> ASSIGNMENT:
From the excerpt on Iraq's instability and oil, list the four groups whose efforts to gain control of oil revenues are, in Keane's belief, represented by much of the maneuvering today.

*** SELECTED EXCERPT ***

That analytic failure starts with the reasons for Iraq's instability. "Economics," says Keane, "are the primary cause of insurgencies throughout history." In addition to the political and military issues, Keane sees two economic ones: oil and unemployment.
Although the White House once claimed that Iraqi oil was a blessing, a source of revenue that could finance the war effort, Keane believes the oil is actually a curse. A resource curse, in fact. "There's a huge economic prize...laying there in the middle of the desert," says Keane. "It's like a hundred-dollar bill in the middle of the table." A valuable natural resource can be a boon to a country with a diversified economy, but Iraq "is not an economy that's based on the human capital of Silicon Valley type workers." In a country with weak infrastructure and few strong industries, the value of an easily exploited, highly prized natural resource (like oil or diamonds) can dwarf any other possible source of capital. It becomes a resource curse – an incentive to conflict and corruption for all of Iraq's political, ethnic and religious factions. It is a dynamic that has disrupted countries like Nigeria and Angola, and Keane now sees it at work in Iraq. "Iraq is a winner-take-all...everybody's going to try to grab that prize." Keane believes that much of the maneuvering today represents the efforts of Shiites, Sunnis, Kurds and insurgents to gain control of oil revenues for tomorrow, when the US will no longer be around to divide up the pie.

*** End of SELECTED EXCERPT ***
*** PROVIDED DATA ***

DFT results

CuInO₂ (No. 99) | GGA-PBE | mean atomic volume 13.2 A^3/atom [experiment: CuInO2 (R-3m): volume 13.60 Å³/atom (diffraction)]
ordered Hg₀.₅Zn₀.₅Se₀.₂₅S₀.₂₅Te₀.₅ (No. 25) | WC (remark: doubtful: it includes the strain energy of another functional's geometry) | heat of formation -0.33 eV/atom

*** End of PROVIDED DATA ***

> EXERCISE SOLUTION:
Shiites, Sunnis, Kurds and insurgents